People like to say that Clorindo Testa--the great Argentinean architect that died yesterday only a few months shy of his 90th birthday--remained a child for his whole life.  When it came to the city, his brand of childishness was expressed in his refusal to accept the well known English proverb admonishing that "you can't have your cake and eat it too."

His two most important buildings for Buenos Aires--the National Library and the Bank of London--display, in Clorindo's both heroic and mischievous way, the kind of architecture that results from having it both ways.

The competition brief for the library required the construction of an enormous building on a small, bucolic park along one of the edges of the city (hardly an innocent choice of site, as it had been the location of Evita and Juan Domingo Perón's residence, and Perón had been deposed only a few years earlier.)  In one of his legendary sketches, Clorindo showed how he intended to both deploy a muscular building and keep the park uninterrupted: book stacks below ground, reading areas way up above, and the park rolling in between, framed by the four elephantine legs of the structure.

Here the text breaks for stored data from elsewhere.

DFT results

Within SevenNet-l3i5 (machine-learned potential), Pb2HgSe2Cl2 (C2/m) is found to have a lowest optical phonon at the zone centre (negative if imaginary) of 20.87 cm⁻¹.

Within PET-MAD-S 1.6+D3(BJ) (machine-learned potential), RbPbBi (P63mc) is found to have a volume of 41.2 Å³/atom.

Zr2Sn3S2Se8 (P3m1) was studied in r²SCAN+D3(BJ), where its volume equals 25.4 Å³/atom.

InYAl2N4 (P3m1) (under biaxial strain of +3% in the (0001) plane) was studied in AK13, where its calculated band gap equals 2.22 eV.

Q: What does PET-OMat-S (machine-learned potential) give for tetragonal ordered W$_{0.5}$Mo$_{2.5}$Pt (P$\bar{4}$m2, #115)?
A: The arithmetic mean of the Voigt and Reuss shear moduli is 76.56 GPa, the E$_{Hill}$ is 208.6 GPa, the C$_{11}$ is 412.4 GPa, the C$_{12}$ is 176.2 GPa, the C$_{13}$ is 169.1 GPa and the C$_{33}$ is 417.5 GPa.

Q: What does SevenNet-0 (machine-learned potential) give for TiNb2CN2 (P-6m2)?
A: The lowest optical-branch frequency at the BZ center (negative for an imaginary mode) is 117.0 cm^-1.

Computed values

We ran PET-MAD-S 1.6 (machine-learned potential) on LaYCuZn (space group F-43m) and found that its lowest optical phonon frequency at Γ (imaginary shown as negative) is 73.79 cm⁻¹.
First-principles data

vdW-DF-cx predicts that WSTe (R3m) (at a pressure of 2 GPa) has a calculated band gap of 0.46 eV. DFT (PBEsol) predicts that Ni₂NbZr (Pm) (-1.2% [010] uniaxial strain) has a volume of 15.1 Å³/atom.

DFT results

Formula & Symmetry & System & Theory & Remark & Formation energy [eV] \\
\hline
TaNbSn & I4mm & neutral Nb-on-Ta antisite defect, 27-atom cell, μ_i = μ_i(pure element) & BLYP & doubtful: it includes the strain energy of another functional's geometry & -0.21 \\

Computed values

Ca6Ga7O16(310) slab in I-43d | r²SCAN | surface energy 0.9 J/m2
NdMg2Ag in Fm-3m, (310) surface | r²SCAN | surface energy 0.9 J/m2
First-principles data

Formula & Space group & Method & Result \\
\hline
Ba1 S4 Sr3 & Pm-3m & r²SCAN+D4+SOC & formation energy -2.5 eV atom⁻¹ \\
LuAlWO6 & P312 & DFT-PBEsol & static k value 24 \\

First-principles data

compound, space group, case, method, theoretical electronic band gap [eV]
SrNiAgGa, R3m, on the lattice of SrNiCuGa, hybrid DFT (HSE06), 0.00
Calculated properties

According to r2SCAN, PdFeSc2 (P4/mmm, No. 123) has an intraband plasma frequency of 5.30 eV, an rms band velocity at the Fermi level of 4.54 ×10⁵ m/s, a resistivity–mean free path product (ρλ) of 9.61 ×10⁻¹⁶ Ω m², a plasma frequency along the direction where it is lowest of 4.72 eV, an ωp,max of 5.57 eV and a product of resistivity and electron mean free path along the most favourable axis of 8.29 ×10⁻¹⁶ Ω m². According to r2SCAN, the 193Ir Mössbauer spectrum of Ba3Ir2Si4 (C2/m) has an isomer shift (IS) at the Ir site relative to Ir metal of 0.68 mm/s.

First-principles data

- elementary step Si2H6* → SiH3SiH2* + H* on O-covered Ru(0001) with 11.8 preadsorbed O atoms per nm², 1.02 nm² cell: r²SCAN+rVV10//rev-vdW-DF2 (remark: the same calculation in rev-vdW-DF2 missed its lab check on clean surfaces' barriers) reverse activation barrier from the separately adsorbed products 0.88 eV
- GaN(0001) slab with its topmost Ga atoms present as 75% Ga–NH2 and 25% Ga–NH3, band of the wag of NH2 bonded to Ga (mixed with the rock of NH2 bonded to Ga; the highest in wavenumber of 3 such; 6 modes per cell), 1.0 nm² cell: r²SCAN+rVV10 (remark: the slab has an unscreened polarization field) share of the named motion in the band 60 %
- zinc-blende GaAs (F-43m), interstitial C, charge +1, spin 1/2, about C2v symmetry, nucleus: As with 4 Ga at 2.43 to 2.46 Å, 5.55 Å from the atom with the most spin, mean of 4 alike: HSE06 hybrid DFT quadrupole coupling eQVzz/h of ⁷⁵As 6.53 MHz, field-gradient asymmetry η 0.76, net spin on the atom (in its Voronoi cell) 0.012 electrons, net s spin on the atom (in its PAW sphere) 0.001 electrons, net p spin on the atom (in its PAW sphere) 0.006 electrons
- gas-phase reaction Si(NMe2)3(OSiH3) → Si(NMe2)3 + OSiH3: CCSD(T)//PBE0-D3(BJ) (remark: not checked against measurements) bond dissociation enthalpy at 298 K 590.8 kJ/mol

DFT (PBEsol) run on Hf2TiC2N in P-3m1 (remark: without LO-TO splitting) finished: highest zone-center phonon frequency = 671 cm-1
Simulation summary

According to r2SCAN+rVV10, a slab of hexagonal wurtzite AlN(0001) in contact on both sides with the (0001) surface of short-circuited ruthenium electrodes (10 cation planes thick, hcp Ru strained to fit the film, abrupt single-domain model, at the interface that the polarization points toward) (remark: not checked against measurements) has an areal density of contacts from the film's Al to the electrode's Ru of 24.0 per nm², a shortest length of contacts from the film's Al to the electrode's Ru of 2.66 Å and a mean length of contacts from the film's Al to the electrode's Ru of 2.85 Å.
According to r2SCAN+rVV10, (0001)-oriented wurtzite AlN between short-circuited (110)-oriented RuAl electrodes (8 cation planes thick, CsCl-type RuAl strained to fit the film, abrupt single-domain model, at the interface that the polarization points away from) (remark: not checked against measurements; the electrode is strained by up to 6.2%; an electrode reconstructed) has an areal density of contacts from the film's Al to the electrode's Ru of 12.0 per nm², a shortest length of contacts from the film's Al to the electrode's Ru of 2.52 Å, a mean length of contacts from the film's Al to the electrode's Ru of 2.95 Å, an areal density of contacts from the film's Al to the electrode's Al of 6.0 per nm², a shortest length of contacts from the film's Al to the electrode's Al of 2.72 Å and a mean length of contacts from the film's Al to the electrode's Al of 2.80 Å.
Calculated properties

formula	symmetry	functional	result
MnFe3P2	Pmc21	r2SCAN meta-GGA	magnetisation 1.22 T; spin polarisation at Fermi level -73 %
Na2SrNpCl8	P2/m	r2SCAN+rVV10	magnetisation 0.10 T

First-principles data

compound  case  method  remark  initial-state contribution to the Zn 1s binding energy shift from the average over Zn atoms in the defect-free film [eV]  initial-state ΔBE(Zn 1s) vs. the same atom without the defect [eV]
a-InGaZnO4 cooled at a rate of 270 × 10¹² K/s  Zn atom (bonded to 4 O; 2.99 Å from the defect) at an O vacancy holding one H (charge -1; as H on metal; the missing O was bonded to 2 In and 1 Ga; nearest metals Zn at 1.7 Å, In at 2.0 Å, In at 2.5 Å, Zn at 3.0 Å and Ga at 3.5 Å)  DFT (r2SCAN)  not checked against measurements; a learned potential made the glass; it may ionize in a larger cell; metals trap two of the electrons, and in HSE06 such forms are almost never as stable as charge +1; without the cell's charged background, about 0.2 eV higher per unit of positive charge; with the core hole its sign may differ  0.04  0.31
{"compound": "K2Hg2Te2Se", "space_group": "C2/m", "method": "r2SCAN+rVV10 shifted to the HSE06 gap", "calculated absorption threshold measured from the band-gap energy [eV]": 0.25, "energy at which direct absorption first reaches 10 per micrometre [eV]": 1.73, "direct optical absorption coefficient α at λ = 589 nm [per μm]": 14, "maximum theoretical PV efficiency for a 0.5-micrometer-thick absorber (direct absorption only) [%]": 25.3}
{"compound": "TlAuPuSe3", "space_group": "Cmcm", "method": "r2SCAN+rVV10", "electric field gradient Vzz at Tl [×10²¹ V/m²]": -6.07, "asymmetry parameter η of the Tl EFG tensor": 0.93}
{"compound": "Cu2Au5Al2", "space_group": "P1", "method": "r2SCAN meta-GGA", "atomic volume [Å^3/atom]": 15.6}
{"compound": "cubic Al2Mg", "space_group": "Fd-3m, no. 227", "method": "r2SCAN meta-GGA", "Drude plasma frequency [eV]": 8.06, "RMS Fermi velocity [×10⁵ m/s]": 11.4, "ρ0 × λ [×10⁻¹⁶ Ω m²]": 8.95}
{"compound": "triclinic C10H12N4O5S", "space_group": "P1, no. 1", "method": "HSE06 hybrid DFT", "calculated energy gap [eV]": 4.18}
{"compound": "orthorhombic IrHoSi", "space_group": "Pnma, no. 62", "method": "r2SCAN meta-GGA", "elastic constant C44 [GPa]": 112, "elastic constant C55 [GPa]": 90.8, "elastic constant C66 [GPa]": 95.0}
{"compound": "monoclinic HfPuK2Se4", "space_group": "P2/m, no. 10", "method": "r2SCAN+rVV10", "minimum hafnium–selenium bond distance d_min [Å]": 2.71, "minimum plutonium–selenium bond distance d_min [Å]": 2.92, "minimum potassium–selenium bond distance d_min [Å]": 3.17}
{"compound": "tetragonal Al2Cu4Ca", "space_group": "I4/mmm, no. 139", "method": "r2SCAN meta-GGA", "electric field gradient Vzz at Ca [×10²¹ V/m²]": -0.52, "asymmetry parameter η of the Ca EFG tensor": 0.00, "Ca quadrupolar coupling magnitude [MHz]": 0.513, "highest ν_NQR(Ca) [MHz]": 0.110, "electric field gradient Vzz at Cu [×10²¹ V/m²]": 2.05, "asymmetry parameter η of the Cu EFG tensor": 0.17}
{"compound": "trigonal FeRaAtO6", "space_group": "P312, no. 149", "method": "r2SCAN+U", "energy above hull (E_hull) [meV/atom]": 40, "ρ_calc [g/cm^3]": 6.52, "ΔHf (incl. SOC) [eV atom⁻¹]": -1.302}
{"compound": "orthorhombic Ir3NiY4", "space_group": "Pmmm, no. 47", "method": "r2SCAN meta-GGA", "bandgap calculated with spin–orbit coupling (SOC) [eV]": 0.00}
{"compound": "K2Ce2SnSe6", "space_group": "C2/m", "method": "r2SCAN+rVV10", "splitting of the top two valence bands [eV]": 0.86}
{"compound": "tetragonal GaCu2Zr2", "space_group": "P4/mbm, no. 127", "method": "r2SCAN meta-GGA", "Drude plasma frequency [eV]": 3.00, "RMS Fermi velocity [×10⁵ m/s]": 3.02, "ρ0 × λ [×10⁻¹⁶ Ω m²]": 17.6, "lowest free-carrier plasma energy [eV]": 2.31, "ωp,max [eV]": 4.04, "ρλ product along the best axis [×10⁻¹⁶ Ω m²]": 9.89}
Formula  Space group  System  Functional  Result  experiment
LaCu2  P6/mmm  -  PBE+D3(BJ)  density of states within about 0.2 eV of the Fermi energy 0.626 states/eV per atom; avg. Fermi velocity v_F 5.274 10⁵ m/s  -
B1 HfN  -  +2% uniaxial strain along [001]  PBEsol  lowest optical phonon frequency at Γ (imaginary shown as negative) 447.1 cm⁻¹; ρ_ab (phonon-limited, 300 K) 11.25 μΩ-cm; e-ph resistivity at 300 K (I ∥ c) 14.32 μΩ-cm; electron-phonon coupling strength λ 0.766; electron mean free path at 300 K 5.606 nm  unstrained HfN (Fm-3m): resistivity 33 μΩ cm (295 K, handbook value); unstrained HfN (cubic, Fm-3m): resistivity 33 μΩ cm (298 K)
wurtzite BeSe  -  -  PBE+D3(BJ)  directional harmonic mean hole mass ⟨1/m_h*⟩⁻¹ 0.443 mₑ  -
c-BAs  -  -  optB88-vdW  computed VBM–CBM gap 1.3 eV  band gap 1.82 eV (cubic (zinc blende), single crystal, 300 K, UV-visible absorption)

If the library's mechanism to have its cake and eat it too is the section, the bank's is the façade.  Again, Clorindo's sketches show how he does it: the monumental and highly expressive concrete piers of the bank not at all shy in their confrontation of the tall Ionic columns across the street while at the same time allowing the life of the city to permeate the public areas of his building.  Then the intermediate structures either cantilever from below or hung from above, allowing the overall interior space to develop a truly urban dimension.